Former Tongaat-Hulett company director Bruce Moor of Cowies Hill writes: The article titled “Appeal court crushes pensioners’ hopes” in The North Coast Courier of June 22 refers.
The article is in general an accurate interpretation of the judgement handed down by the Supreme Court of Appeal (SCA), but I must point out that we believe this judgement was flawed in a number of respects.
These included both of the main issues mentioned in your article. 1. Actuarial surplus and “excess assets”: In terms of the Act, the only pension fund monies that can be allocated to the employer are apportionments of actuarial surplus made under Section 15C of the Act.

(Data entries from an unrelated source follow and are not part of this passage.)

Provenance: each value below was estimated by a machine-learned model emulating the named method, and none was calculated or measured. Some random noise has been added.

This section concerns the ZrSi2 (C49)/Ge(001) heterointerface hosting one Li atom in an interstitial position (remark: an idealized interface), whose segregation energy per dopant atom in estimated r2SCAN is about -0.8 eV.
Estimated r2SCAN | the Mo interstitial at the W/Si(110) interface (remark: an idealized interface) | segregation energy (negative when the best interface site is more stable than a site inside the semiconductor) | about -2.1 eV
Our estimated r2SCAN estimate of the segregation energy (best interface site versus semiconductor bulk, negative values favour pile-up) for Sb occupying one Ge site where LaGe (relaxed from COD 7222537) meets Ge(110) (remark: an idealized interface) is -1.4 eV.
The estimated HSE06 functional places the defect-pair binding energy (all species neutral, positive for attraction) for an interstitial Mn atom as a nearest neighbour of vanadium substituting for Ge in Ge (Fd-3m) at 2.1 eV.
If estimated r2SCAN+rVV10 is used for Pb(001) bonded to anti-rutile-type Ti2N(111) with 6.2 atoms/nm² of F in between (remark: this method has passed no lab check, and failed one on pairs that react), the resulting film-substrate work of separation (including relaxation, with the impurity remaining on the surface where it is more stable) is 0.30 J/m2.
The estimated r2SCAN result for the film-substrate work of separation (including relaxation, with the impurity remaining on the surface where it is more stable) of the Au(001)/W2C(101) (ζ-Fe2N structure) interface with Si at a coverage of 2/3 ML (remark: not checked against measurements) is about 1.8 J/m².
Here the segregation energy per atom (most stable interface position minus a position inside the semiconductor) for an interstitial S atom at the interface of Si(110) with an overlayer of Mo (remark: an idealized interface) is given by estimated r2SCAN as about -2.8 eV.
For α-Al2O3 with a single Li atom replacing Al sitting right next to Cl substituting for O (remark: all defects neutral), we find the estimated HSE06 binding energy to be 7.6 eV.
We consider one Pd atom in an interstitial position trapped by a monovacancy with three Sn substituted in its first shell in Si (remark: all defects neutral), for which the estimated HSE06 interstitial-to-cluster binding energy is 2.0 eV.
Estimated r2SCAN+rVV10 puts the relaxed work of separation for a layer of Sb(0001) on a substrate of A-type sesquioxide-type La2O3(0001) with a sheet density of 4.2e14 Cl atoms per cm² sandwiched between them (remark: this method failed a lab check: a work of adhesion's change between two substrates) at 0.41 J/m2.
With the estimated r2SCAN functional, the solute segregation energy (energy with the dopant at its preferred interface site less that with it in the semiconductor) for Zn on a host lattice site at the ReSi/Si(111) interface (remark: an idealized interface) works out to -1.4 eV.
For the pair stabilization energy (energy saved by combining two neutral defects into a neutral complex) for C occupying one Si site with Zr at an interstitial site as its nearest neighbour in Si (Fd-3m), the estimated HSE06 value is -0.02 eV.

Approximate values: calculated results with some random noise added.

For a system consisting of Sc in Ag at 550 K, the approximate r²SCAN grain boundary segregation free energy is about -0.16 eV.
This section concerns C on the O site paired with Sn on the Ga site (CO–SnGa) in β-Ga2O3, whose metastable acceptor level (0/-) below E_c in approximate HSE06 is about 0.71 eV.
Result for vacancy-mediated Si diffusion on the Hf sublattice in polar orthorhombic HfO2 (Pca21, q = -4), approximate r²SCAN level, three-dimensional diffusion barrier (upper limit): 4.0 eV.
The approximate HSE06 metastable double donor level (2+/+) below E_c for Sn on Ga's site next to a vacancy of As in zinc-blende GaAs (F-43m) (remark: Sn_Ga–v_As can rearrange into a lower defect) is 0.48 eV.
This section concerns monolayer Bi2Te2Se stacked on monolayer HfNBr, whose conduction band offset of Bi2Te2Se with respect to HfNBr in approximate r²SCAN+rVV10 with HSE06 band edges is -0.95 eV.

The method for calculating actuarial surplus is clearly spelled out in the Act – in a valuation, it is the remaining value of fund assets after subtracting the direct member liabilities, the contingency (solvency) reserves and any unused surpluses previously allocated.

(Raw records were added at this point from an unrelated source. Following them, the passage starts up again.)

Estimated by a model fitted to DFT

- B-terminated TiB₂(0001) (aluminium diboride type) covered by CuZn(110): estimated r2SCAN+rVV10 (remark: this method has passed no lab check, and failed one on pairs that react) reversible work per unit area to separate the interface into two free surfaces 3.7 J/m²
- Y₅Si₃(0001) (P6₃/mcm) covered by PtGe₂(110) (Pnnm): estimated r2SCAN+rVV10 work per unit area to separate the interface into two free surfaces 2.8 J/m²
- Im-3m Na(110) on P-3m1 Nd2O2Se(0001): estimated r2SCAN+rVV10 (remark: this method failed a lab check: work of separation) work per unit area to separate the interface into two free surfaces 0.5 J/m²
- CuAl₂(101) (I4/mcm) covered by NbGe₂(101̄1) (P6₂22): estimated r2SCAN+rVV10 work per unit area to separate the interface into two free surfaces 2.6 J/m²
- Pm-3n Nb3Au(111) on Pnma TiSi(001): estimated r2SCAN+rVV10 work per unit area to separate the interface into two free surfaces 3.9 J/m²
- LaAlO₃(112̄0) (rhombohedral perovskite type) covered by Li(110): estimated r2SCAN+rVV10 (remark: this method failed a lab check: a work of adhesion's change between two substrates) reversible work per unit area to separate the interface into two free surfaces 1.3 J/m²
- RbErS₂(0001) (R3̄m) covered by Nd₂O₃(0001) (P3̄m1): estimated r2SCAN+rVV10 work per unit area to separate the interface into two free surfaces 0.2 J/m²
- ZrAl₃(001) (I4/mmm) covered by SrNb₄O₆(001) (P4/mmm): estimated r2SCAN+rVV10 work per unit area to separate the interface into two free surfaces 1.9 J/m²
Surrogate-model predictions

hexagonal Hf5Ge3(10-10) on a cubic LaSn3(110) substrate by ML-predicted r2SCAN+rVV10 → work of separation per unit area 2.6 J/m^2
These calculated values have been blurred a little, so none is exact.

With exchange and correlation described by approximate HSE06 + SOC, the conduction-band offset (InAs0.6875Sb0.3125 minus In0.0625Ga0.9375Sb) for In0.0625Ga0.9375Sb/InAs0.6875Sb0.3125 on InAs0.6875Sb0.3125(001) (remark: a layer has next to no gap) is -0.59 eV.
Turning to the In0.125Al0.875As0.625P0.375–In0.375Ga0.625As0.4375P0.5625 heterointerface, coherently strained to (001)-oriented AlAs, the approximate HSE06 + SOC conduction-band offset (In0.375Ga0.625As0.4375P0.5625 minus In0.125Al0.875As0.625P0.375) amounts to 0.0 eV.
In the case of the KNb0.5Ta0.5O3–BiY0.5Al0.5O3 heterointerface, coherently strained to (001)-oriented SrTiO3 (remark: this method failed a lab check: barrier for electrons), the conduction-band offset (BiAl0.5Y0.5O3 minus KTa0.5Nb0.5O3) from approximate dielectric-dependent hybrid + SOC is 0.29 eV.
Result for the Ga0.0625Al0.9375P–GaAs heterointerface, coherently strained to (001)-oriented GaAs, approximate HSE06 + SOC level, conduction-band offset (GaAs minus Al0.9375Ga0.0625P): about 0.19 eV.
Density functional theory with approximate HSE06 + SOC puts the conduction-band offset (In0.3125Ga0.6875As0.375Sb0.625 minus GaSb) for GaSb/In0.3125Ga0.6875As0.375Sb0.625 on Al0.3125Ga0.6875Sb(001) at -0.30 eV.

Machine-learning estimates, not calculations

[surrogate r²SCAN+rVV10] LaMg2(110)/barium bismuthate (010) interface (remark: this method failed a lab check: work of separation): ideal work of separation = 3.68 J/m^2
[surrogate r²SCAN+rVV10] platinum(100)/niobium monoboride (111) interface: ideal work of separation = 5.67 J/m^2
[surrogate r²SCAN+rVV10] Imma BaAg2(121) on R-3m LaCuO2(01-12) (remark: this method failed a lab check: work of separation): ideal work of separation = 0.89 J/m^2
[surrogate r²SCAN+rVV10] Ag(001) on NbN(001) (rock salt structure) (remark: this method has passed no lab check, and failed one on pairs that react): ideal work of separation = 1.54 J/m^2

The SCA accepted that the trustees “knew they were allocating surplus” to the employer and assumed that this surplus was actuarial surplus.
This was not possible, as no valuation had been done to determine the actuarial surplus.

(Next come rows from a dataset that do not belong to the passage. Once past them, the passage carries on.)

Estimated by a model fitted to DFT

monoclinic HfO2 (space group P21/c), Y on Hf's site next to interstitial O
functional: estimated HSE06
binding energy of the complex for n-type limit, EF = Ec (isolated defects minus complex): -0.07 eV

4H-SiC, P_Si-Fe_C associate
functional: ML-predicted HSE06
binding energy of the complex for Fe_C⁰ + P_Si⁺¹ -> (Fe_C–P_Si)⁺¹ (isolated defects minus complex): 0.89 eV

wurtzite AlN (space group No. 186), Crᵢ-Hf_Al associate
functional: ML-HSE06
binding energy of the complex for Hf_Al⁺¹ + Crᵢ⁺¹ -> (Hf_Al–Crᵢ)⁺² (isolated defects minus complex): -0.22 eV

C (space group No. 227), Zn_C-N_C associate
functional: ML-predicted HSE06
remark: shallow levels aren't counted
(-1/0) CTL above the VBM: 1.77 eV

monoclinic ZrO₂, vanadium interstitial defect next to a Sr-on-Zr substitution
functional: ML-estimated HSE06
binding energy of the complex for n-type limit, EF = Ec (isolated defects minus complex): 0 eV

B1 MgO, Ge_Mg-B_Mg associate
functional: surrogate HSE06
binding energy of the complex for B_Mg⁺¹ + Ge_Mg⁰ -> (B_Mg–Ge_Mg)⁺¹ (isolated defects minus complex): 1.51 eV

diamond cubic Si (space group Fd-3m), Mg on Si's site next to interstitial Mn
functional: ML-estimated HSE06
binding energy of the complex for Mg_Si⁻¹ + Mnᵢ⁺¹ -> (Mg_Si–Mnᵢ)⁰ (isolated defects minus complex): 2.05 eV

tetragonal rutile SnO₂, Zn_Sn-P_O associate
functional: surrogate HSE06
remark: shallow levels aren't counted
(-1/+1) CTL above the VBM: 2.61 eV

CaF₂ (space group No. 225), S_F-Mg_Ca associate
functional: ML-estimated HSE06
remark: shallow levels aren't counted
(0/+1) CTL above the VBM: 3.81 eV

bulk 2H-WSe₂, Pt hopping between interstitial positions, net charge 0
functional: ML-r2SCAN
migration barrier: 1.24 eV

alpha-Al2O3 (space group R-3c), K on Al's site next to Zn on Al's site
functional: surrogate HSE06
binding energy of the complex for neutral defects (isolated defects minus complex): 0.95 eV

orthorhombic Si₂N₂O, C hopping between interstitial positions, doubly negative
functional: surrogate r2SCAN
migration barrier: 2.18 eV

tetragonal GeO₂, Nᵢ-Fᵢ associate
functional: surrogate HSE06
binding energy of the complex for n-type limit, EF = Ec (isolated defects minus complex): 0.3 eV

tetragonal SrTiO₃, Kᵢ-Y_Ti associate
functional: ML-estimated HSE06
binding energy of the complex for Y_Ti⁻¹ + Kᵢ⁺¹ -> (Y_Ti–Kᵢ)⁰ (isolated defects minus complex): -0.09 eV

wurtzite GaN (space group P63mc), Ba on Ga's site next to interstitial O
functional: ML-predicted HSE06
binding energy of the complex for Ba_Ga⁺¹ + Oᵢ⁰ -> (Ba_Ga–Oᵢ)⁺¹ (isolated defects minus complex): 1.14 eV

wurtzite ZnO, In_Zn-Cl_O associate
functional: surrogate HSE06
binding energy of the complex for neutral defects (isolated defects minus complex): -0.79 eV

cubic Y₂O₃ (space group No. 206), Naᵢ-Lu_Y associate
functional: ML-HSE06
binding energy of the complex for Lu_Y⁰ + Naᵢ⁺¹ -> (Lu_Y–Naᵢ)⁺¹ (isolated defects minus complex): 0.09 eV

ordered Hf₀.₅Zr₀.₅O₂ (space group No. 7), Zrᵢ-Sc_Hf associate, atomically ordered alloy
functional: surrogate HSE06
binding energy of the complex for neutral defects (isolated defects minus complex): 4.27 eV

rhombohedral LaAlO₃, Ge hopping between interstitial positions, doubly positive
functional: ML-estimated r2SCAN
migration barrier: 1.63 eV

zinc blende GaSb, Ga-vacancy-assisted migration of Ga-site Mn, singly negative
functional: estimated HSE06
migration barrier: 1.54 eV

h-BN, Mo_B-Be_B associate
functional: ML-HSE06
remark: shallow levels aren't counted
(+1/+2) CTL above the VBM: 0.98 eV

wurtzite BeO, O-vacancy-assisted migration of O-site P, singly negative
functional: ML-predicted r2SCAN
migration barrier: 5.03 eV

α-quartz SiO₂ (space group No. 154), S_O-Ca_Si associate
functional: estimated HSE06
binding energy of the complex for neutral defects (isolated defects minus complex): 3.74 eV

monoclinic Ga₂O₃, Coᵢ-Fe_Ga associate
functional: surrogate HSE06
binding energy of the complex for Fe_Ga⁻¹ + Coᵢ⁺¹ -> (Fe_Ga–Coᵢ)⁰ (isolated defects minus complex): 0.75 eV

cubic ZnS, Sn_Zn-Si_Zn associate
functional: ML-predicted HSE06
remark: shallow levels aren't counted
(0/+2) CTL above the VBM: 2.33 eV

InGaZnO₄ (space group No. 10), Sb_In-Li_Zn associate, atomically ordered alloy
functional: ML-estimated HSE06
binding energy of the complex for EF = Ev + Eg/2 (isolated defects minus complex): 0.7 eV

2H-MoS₂, Moᵢ-Y_Mo associate
functional: ML-HSE06
binding energy of the complex for EF = Ev + Eg/2 (isolated defects minus complex): 2.11 eV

What the trustees allocated was a portion of so-called “excess assets” (a term not found in the Act), which comprised the contingency reserves and an unknown amount (if any) of actuarial surplus.
This was in contravention of the Act. 2. Board weighted in favour of the Company: The SCA accepted a statement by the Fund that we had not raised the issue of board composition and company bias before the litigation commenced.
This was simply not true.
In the course of our initial complaint to the Pension Funds Adjudicator, copies of correspondence between me and the Principal Officer, Ms Davidson, were filed.
I specifically stated my concerns about these issues in letters of July 5, 2011 and May 16, 2012, and in between on September 6, 2012 Ms Davidson acknowledged that “we recognise that this is not an area for complacency” but took no effective corrective action.
All this before we learned of the conversion and outsourcing proposals, when the issue assumed far more serious proportions. I have addressed these two issues because they were highlighted in your article.
However, they are only two of a number of issues on which we believe the SCA judgement was in error.